According to the blog post about a pigeon in the house, how did the bird get inside?

- EXCERPTED TEXT:

────────────────────

Tuesday, September 30, 2008

PIGEON WHISPERER


We had to clean our overstuffed house to show it to an appraiser today so we can refinance with a lower interest rate. Anyone who knows me knows how thrilled I am to tidy up. Cleaning the family room and maybe the kitchen for dinner guests is one thing. But...every corner and closet of every room...well, you know. So I paced myself perfectly. It took four days of focused dirty work to get to this point; one o'clock this afternoon - the hour of no return. So I was down to scrubbing the master bathroom and the family room, which was not that bad (so I left it for last), then a final vacuum sweep of the first floor. Whew! I am tired just remembering it! Anyway, I'm in my pj's at 11:30 am (because I want to shower AFTER I get all sweaty cleaning, and I started at 5 am, when normal people are still wearing pjs) and I'm halfway through sorting through the stuff on the bathroom counter when I go out to the kitchen to put away some clean dishcloths. As I pass through the family room I hear the flutter of wings, a whoosh of air, and a crash bang against one of the bay windows by the kitchen table. Once again I am visited by a pigeon, which has made his/her way down the chimney, out the fireplace and into the house. Sheesh, Mr/Ms Pigeon, could you have found a better time to visit? I have encountered many a pigeon this way, as our house sits in a lovely hollow full of trees and our chimney is the highest point. I am quite sure these are adolescent pigeons because #1: they egg each other on to head for the chimney, like the high dive for us humans ..."Come on Bert, you chicken!" and they head up to that way high chimney (I realize it is not really THAT high for birds). Then they sit on the edge of the chimney cap and pull faces, or tuck their wings under their wing-pits and strut around the edge until they fall in. And #2: they must be adolescents because they cannot see beyond their own beaks!

────────────────────

- DATA PROVIDED:
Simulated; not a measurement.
{"material": "amorphous SiO₂/largely crystalline HfO₂ with an oxide layer of 50% Ta and 50% W, at 3.6×10¹⁴ cations/cm²", "family": "thinner and thicker dipole layers between amorphous silica and largely crystalline hafnia", "design": {"dopant": "W", "codopant": "Ta", "share": 50, "cations": 4}, "added_cations_1e14_per_cm2": {"Ta": 1.81, "W": 1.81}, "method": "Learned potentials made this structure. NEP89 quenched the two films, and PET-MAD relaxed them, and then, with every mass set to 25 u, melted the middle of the stack at 5000 K, held it at 3200 K for 4.5 ps, cooled it to 1400 K in 9 ps and then to 100 K, and relaxed it. r²SCAN at 500 eV (PAW, Γ point, dipole correction) then relaxed it for up to 12 steps, towards 0.12 eV/Å. Atoms tagged 0 stayed where the potentials put them, and those tagged 2 moved as one body. The undoped stacks' and crystalline oxides' values were calculated beforehand in the DFT code, with the same PAW files. A threshold shift is the vacuum step of a blank, which is the same stack with a layer of HfO₂, less this stack's. The blank's layer has as many cations as this one. What HSE06 adds to the blank is taken from a blank with eight. No cell was tested for whether bonds still join the silica to the hafnia.", "check_against_measurements": "At this dose the method failed its check. With La, Al and Y, mean shifts from the blank were 0.165 V off, where predicting no shift gives 0.166, though the three came out in the measured order. From the stack with no layer, which wasn't the check's zero, they were 0.05 V off. The measured values were interpolated or scaled from other doses, and the other elements and quantities are unchecked at this one. Measured with Ta alone, in other stacks: about +0.1 V from a cap of unknown dose (Sato et al., VLSI Symposium 2008). No measured shift was compared for W.", "limits": "There is no silicon channel, gate metal or fixed charge, and the layer was put at the interface by hand. The potentials have no explicit long-range electrostatics. PET-MAD's energies favour large dipoles more than r²SCAN's do, so it probably exaggerates differences between layers. The slab's free faces can set its gap. The melt's height is fixed by an assumed volume for each oxide, which the added thickness mostly repeats.", "note": "This is one small glass. Its step scatters from glass to glass by 0.6 to 1.2 V, depending on the layer, so only the mean of many is a prediction. A state's shares are as the DFT code divides it among the atoms, and another division would give other shares.", "zero_of_the_shifts": "The blank only adds HfO₂ to HfO₂, which should shift nothing, yet its vacuum step lies 0.21 ± 0.05 V from that of the stack with no layer, for an unknown cause. So the zero of these shifts is unsure by about that much, and those from the blank were mostly more negative than the measured ones. This layer's mean shift is negative from the blank and positive from the stack with no layer, so the calculation doesn't show which way it moves a threshold.", "threshold_shift_of_all_cells_V": {"mean": -0.165, "standard_error": 0.078, "cells": 126, "mean_from_the_stack_with_no_layer": 0.047}, "r2SCAN": {"vacuum_step_hafnia_less_silica_eV": -1.324, "slab_gap_eV": 3.13, "highest_filled_state_shares": {"Si": 0.0, "O": 0.96, "Hf": 0.04, "Ta": 0.0, "W": 0.0}, "lowest_empty_state_shares": {"Si": 0.01, "O": 0.39, "Hf": 0.09, "Ta": 0.0, "W": 0.52}, "threshold_shift_V": -0.078, "largest_force_left_eV_per_angstrom": 0.079, "dopants": {"Ta": {"effective_coordination_number": 4.66, "oxygen_bond_angstrom": 1.904, "share_of_its_oxygens_on_Si": 0.4, "share_of_its_oxygens_on_Hf": 0.6}, "W": {"effective_coordination_number": 4.58, "oxygen_bond_angstrom": 1.838, "share_of_its_oxygens_on_Si": 0.2, "share_of_its_oxygens_on_Hf": 0.7}}, "Si_O_Si_bridges": 43, "oxygens_on_one_Si": 10, "O_O_bonds": 0}, "structure_from_the_learned_potentials": {"cell_angstrom": [10.5, 10.5, 29.0], "elements": "Si O O Si Si Si Si O O Si Si O Si O O O O O O Si O O Si O O O O Si O Si O Si O O O O O O Si O O O Si O Si O Si Si O Si O Si Si O O Si O O O O O O O Si O Si O O O O O O O O O Hf Hf Hf O O O Hf O Hf O Hf O Hf Hf Hf O O O Hf O O Hf Hf O O Hf Hf O O O Hf O O Hf O O Hf O O O O O Hf Hf O O Hf O O Hf O O Hf Hf O O O O O O O O O O O Hf O O O O O O O O O O O O O O Ta W Ta W", "tags": "000110000011010101110110011001011111011101001111100011011110010010101010121212222212222122112112112121211122111211212122112212222111211211211122111111111111111", "positions_angstrom": [[0.76, 0.581, 6.188], [4.452, 4.374, 8.353], [8.65, 3.185, 7.076], [3.886, 3.492, 12.429], [10.0, 5.034, 10.691], [4.683, 7.5, 6.887], [5.706, 1.906, 6.28], [0.191, 9.733, 6.894], [2.17, 0.05, 5.535], [8.631, 1.666, 6.487], [6.148, 7.056, 10.849], [4.596, 6.786, 10.522], [9.533, 9.768, 8.037], [0.622, 4.912, 14.25], [4.379, 6.017, 6.274], [0.773, 4.406, 11.535], [1.183, 1.844, 7.113], [1.586, 0.562, 10.993], [8.776, 4.843, 11.715], [6.682, 3.443, 14.03], [5.341, 3.475, 6.015], [5.667, 10.135, 9.603], [7.987, 5.721, 12.825], [3.704, 10.429, 7.79], [3.813, 7.754, 8.243], [3.998, 10.073, 11.686], [10.371, 6.622, 10.47], [9.352, 4.511, 7.68], [2.787, 3.875, 6.377], [1.431, 5.133, 12.85], [4.206, 8.718, 5.896], [0.995, 8.406, 15.96], [10.197, 9.961, 9.491], [8.946, 6.813, 13.48], [5.352, 4.061, 17.715], [6.424, 0.581, 11.955], [7.197, 1.58, 5.737], [6.18, 8.521, 11.477], [3.267, 4.282, 9.464], [6.626, 6.124, 12.046], [8.646, 0.603, 7.73], [3.968, 3.942, 10.872], [1.56, 3.396, 7.324], [2.054, 3.38, 8.869], [3.303, 7.135, 9.634], [2.889, 4.528, 13.153], [0.942, 7.563, 11.269], [3.121, 0.884, 11.281], [2.178, 8.07, 10.324], [7.62, 7.162, 8.036], [9.89, 1.242, 5.494], [4.726, 0.668, 8.82], [5.556, 9.942, 11.221], [3.251, 2.0, 12.437], [8.622, 8.436, 8.033], [0.162, 10.326, 10.984], [7.102, 6.862, 9.547], [3.828, 1.44, 9.919], [5.263, 3.488, 13.261], [9.582, 4.357, 9.276], [0.354, 4.46, 7.045], [0.268, 8.929, 11.815], [4.675, 0.869, 5.56], [4.265, 4.461, 6.729], [9.594, 0.81, 11.718], [3.661, 10.243, 6.165], [2.535, 5.729, 9.484], [8.454, 5.859, 7.451], [1.51, 6.717, 12.529], [5.608, 1.663, 7.897], [7.432, 4.856, 14.069], [6.298, 7.531, 7.148], [4.882, 5.044, 19.894], [6.528, 1.577, 23.504], [6.892, 10.134, 19.17], [5.09, 1.576, 21.978], [9.584, 0.953, 16.22], [10.345, 5.071, 21.974], [6.202, 10.325, 21.691], [8.972, 5.07, 23.442], [3.676, 6.831, 21.498], [10.34, 1.575, 21.975], [10.072, 5.174, 19.735], [5.087, 8.577, 21.983], [3.674, 10.329, 21.495], [7.675, 10.324, 23.076], [8.934, 3.316, 21.49], [4.13, 6.792, 19.198], [7.678, 6.824, 23.076], [7.678, 3.321, 23.074], [7.814, 1.565, 17.243], [10.5, 7.164, 16.192], [3.716, 8.581, 23.456], [0.501, 6.862, 18.299], [8.922, 7.336, 18.532], [8.928, 6.826, 21.491], [8.26, 1.02, 19.225], [4.75, 10.4, 19.017], [1.276, 8.576, 23.503], [7.312, 2.841, 19.205], [2.425, 6.826, 23.08], [4.223, 3.202, 19.252], [6.211, 3.324, 21.682], [2.289, 3.009, 15.84], [5.121, 1.613, 19.994], [0.8, 10.163, 18.931], [0.961, 3.323, 21.683], [6.533, 5.072, 23.503], [0.437, 3.5, 18.919], [10.228, 2.349, 14.924], [8.158, 9.231, 12.845], [2.427, 3.323, 23.077], [0.728, 4.925, 17.371], [7.664, 2.397, 13.346], [0.954, 6.825, 21.69], [4.664, 8.584, 19.876], [0.952, 10.327, 21.689], [8.023, 5.993, 19.52], [2.423, 10.327, 23.08], [8.968, 8.576, 23.446], [6.58, 3.099, 15.624], [2.84, 1.323, 16.85], [3.718, 1.576, 23.452], [3.683, 3.322, 21.494], [8.887, 8.49, 14.516], [6.203, 6.826, 21.692], [1.281, 5.073, 23.503], [10.339, 8.576, 21.976], [5.094, 5.073, 21.979], [0.074, 9.542, 15.237], [0.929, 0.732, 17.111], [6.472, 6.993, 18.79], [8.924, 10.326, 21.489], [2.769, 0.114, 18.713], [0.29, 8.488, 19.84], [6.528, 8.575, 23.506], [10.313, 1.53, 19.73], [2.24, 6.363, 19.075], [1.275, 1.579, 23.504], [9.997, 2.848, 17.316], [7.319, 8.596, 17.856], [2.335, 2.984, 18.721], [3.722, 5.074, 23.448], [8.968, 1.57, 23.448], [5.38, 9.364, 17.29], [2.404, 8.087, 15.237], [8.394, 0.229, 14.762], [9.265, 10.154, 18.042], [3.52, 10.364, 15.747], [4.588, 1.683, 17.696], [7.671, 8.276, 16.003], [5.147, 8.175, 14.679], [1.356, 8.663, 17.551], [7.966, 4.841, 17.685], [4.085, 7.183, 17.183], [8.104, 0.596, 12.865], [4.115, 8.571, 15.955], [0.628, 3.776, 15.748], [6.969, 3.382, 17.431]]}, "structure_after_r2SCAN": {"cell_angstrom": [10.5, 10.5, 29.0], "elements": "Si O O Si Si Si Si O O Si Si O Si O O O O O O Si O O Si O O O O Si O Si O Si O O O O O O Si O O O Si O Si O Si Si O Si O Si Si O O Si O O O O O O O Si O Si O O O O O O O O O Hf Hf Hf O O O Hf O Hf O Hf O Hf Hf Hf O O O Hf O O Hf Hf O O Hf Hf O O O Hf O O Hf O O Hf O O O O O Hf Hf O O Hf O O Hf O O Hf Hf O O O O O O O O O O O Hf O O O O O O O O O O O O O O Ta W Ta W", "tags": "000110000011010101110110011001011111011101001111100011011110010010101010121212222212222122112112112121211122111211212122112212222111211211211122111111111111111", "positions_angstrom": [[0.76, 0.581, 6.188], [4.452, 4.374, 8.353], [8.65, 3.185, 7.076], [3.862, 3.504, 12.441], [10.014, 5.019, 10.688], [4.683, 7.5, 6.887], [5.706, 1.906, 6.28], [0.191, 9.733, 6.894], [2.17, 0.05, 5.535], [8.631, 1.666, 6.487], [6.146, 7.029, 10.839], [4.605, 6.742, 10.495], [9.533, 9.768, 8.037], [0.538, 4.765, 14.243], [4.379, 6.017, 6.274], [0.779, 4.378, 11.529], [1.183, 1.844, 7.113], [1.62, 0.529, 10.979], [8.785, 4.806, 11.704], [6.654, 3.425, 14.048], [5.341, 3.475, 6.015], [5.639, 10.081, 9.565], [7.976, 5.672, 12.798], [3.704, 10.429, 7.79], [3.813, 7.754, 8.243], [4.037, 10.092, 11.705], [10.382, 6.608, 10.485], [9.352, 4.511, 7.68], [2.787, 3.875, 6.377], [1.384, 5.081, 12.884], [4.206, 8.718, 5.896], [0.801, 8.17, 16.018], [10.205, 9.962, 9.488], [8.894, 6.804, 13.443], [5.181, 3.83, 17.771], [6.48, 0.583, 11.829], [7.197, 1.58, 5.737], [6.149, 8.488, 11.485], [3.266, 4.282, 9.462], [6.617, 6.076, 12.024], [8.646, 0.603, 7.73], [3.947, 3.957, 10.885], [1.56, 3.396, 7.324], [2.054, 3.38, 8.869], [3.307, 7.121, 9.63], [2.862, 4.521, 13.186], [0.947, 7.537, 11.308], [3.143, 0.884, 11.286], [2.206, 8.033, 10.385], [7.62, 7.162, 8.036], [9.89, 1.242, 5.494], [4.726, 0.668, 8.82], [5.571, 9.921, 11.184], [3.235, 2.008, 12.439], [8.622, 8.436, 8.033], [0.186, 10.313, 10.979], [7.117, 6.862, 9.549], [3.858, 1.45, 9.931], [5.234, 3.498, 13.287], [9.582, 4.357, 9.276], [0.354, 4.46, 7.045], [0.281, 8.92, 11.815], [4.675, 0.869, 5.56], [4.265, 4.461, 6.729], [9.642, 0.819, 11.72], [3.661, 10.243, 6.165], [2.527, 5.726, 9.457], [8.454, 5.859, 7.451], [1.441, 6.676, 12.591], [5.608, 1.663, 7.897], [7.445, 4.815, 14.055], [6.298, 7.531, 7.148], [4.643, 4.859, 19.936], [6.257, 1.402, 23.559], [6.641, 9.936, 19.233], [4.818, 1.401, 22.033], [9.35, 0.84, 16.273], [10.074, 4.896, 22.029], [5.931, 10.15, 21.746], [8.701, 4.895, 23.497], [3.405, 6.656, 21.554], [10.069, 1.4, 22.03], [9.837, 5.0, 19.795], [4.816, 8.402, 22.039], [3.403, 10.154, 21.551], [7.404, 10.149, 23.131], [8.663, 3.141, 21.546], [3.931, 6.621, 19.235], [7.407, 6.648, 23.131], [7.407, 3.146, 23.129], [7.564, 1.363, 17.283], [10.371, 6.887, 16.276], [3.445, 8.406, 23.511], [0.3, 6.671, 18.357], [8.719, 7.188, 18.569], [8.657, 6.651, 21.546], [8.011, 0.808, 19.295], [4.518, 10.218, 19.034], [1.005, 8.401, 23.558], [7.111, 2.63, 19.26], [2.154, 6.651, 23.136], [3.974, 3.016, 19.287], [5.94, 3.149, 21.738], [2.057, 2.849, 15.9], [4.85, 1.427, 20.044], [0.562, 9.984, 18.986], [0.69, 3.148, 21.738], [6.262, 4.897, 23.559], [0.174, 3.321, 18.953], [10.05, 2.201, 14.957], [8.146, 9.232, 12.755], [2.156, 3.148, 23.132], [0.535, 4.712, 17.456], [7.604, 2.352, 13.363], [0.683, 6.65, 21.745], [4.394, 8.42, 19.923], [0.681, 10.152, 21.745], [7.789, 5.894, 19.577], [2.152, 10.152, 23.135], [8.697, 8.401, 23.501], [6.567, 3.106, 15.649], [2.575, 1.138, 16.903], [3.447, 1.401, 23.507], [3.412, 3.147, 21.55], [8.699, 8.461, 14.484], [5.932, 6.652, 21.747], [1.01, 4.898, 23.558], [10.068, 8.401, 22.031], [4.823, 4.898, 22.034], [-0.106, 9.312, 15.29], [0.658, 0.584, 17.181], [6.261, 6.89, 18.838], [8.653, 10.151, 21.544], [2.522, -0.07, 18.758], [0.061, 8.316, 19.901], [6.257, 8.4, 23.561], [10.053, 1.341, 19.772], [2.045, 6.187, 19.116], [1.004, 1.404, 23.56], [9.712, 2.717, 17.327], [7.162, 8.469, 17.858], [2.074, 2.784, 18.797], [3.45, 4.9, 23.503], [8.697, 1.395, 23.504], [5.184, 9.211, 17.306], [2.216, 7.868, 15.3], [8.266, 0.144, 14.724], [8.996, 9.955, 18.077], [3.27, 10.168, 15.824], [4.315, 1.506, 17.739], [7.508, 8.194, 15.993], [4.951, 8.003, 14.71], [1.116, 8.496, 17.605], [7.761, 4.706, 17.816], [3.909, 7.007, 17.226], [8.108, 0.593, 12.806], [3.923, 8.39, 15.997], [0.424, 3.65, 15.767], [6.819, 3.218, 17.494]]}, "run_times": ["melt and quench of 2 cells with the learned potential PET-MAD, 64 runs (159 atoms): 2,509 to 5,052 s each on 4 vCPUs (AMD EPYC, Intel Xeon).", "r²SCAN relaxation, 128 runs (159 atoms): 104 to 680 s each on 16 vCPUs (AMD EPYC, Intel Xeon).", "HSE06 single point, 4 runs (159 atoms): 399 to 726 s each on 16 vCPUs (AMD EPYC)."]}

────────────────────

- RESPONSE:
It came down the chimney and out of the fireplace.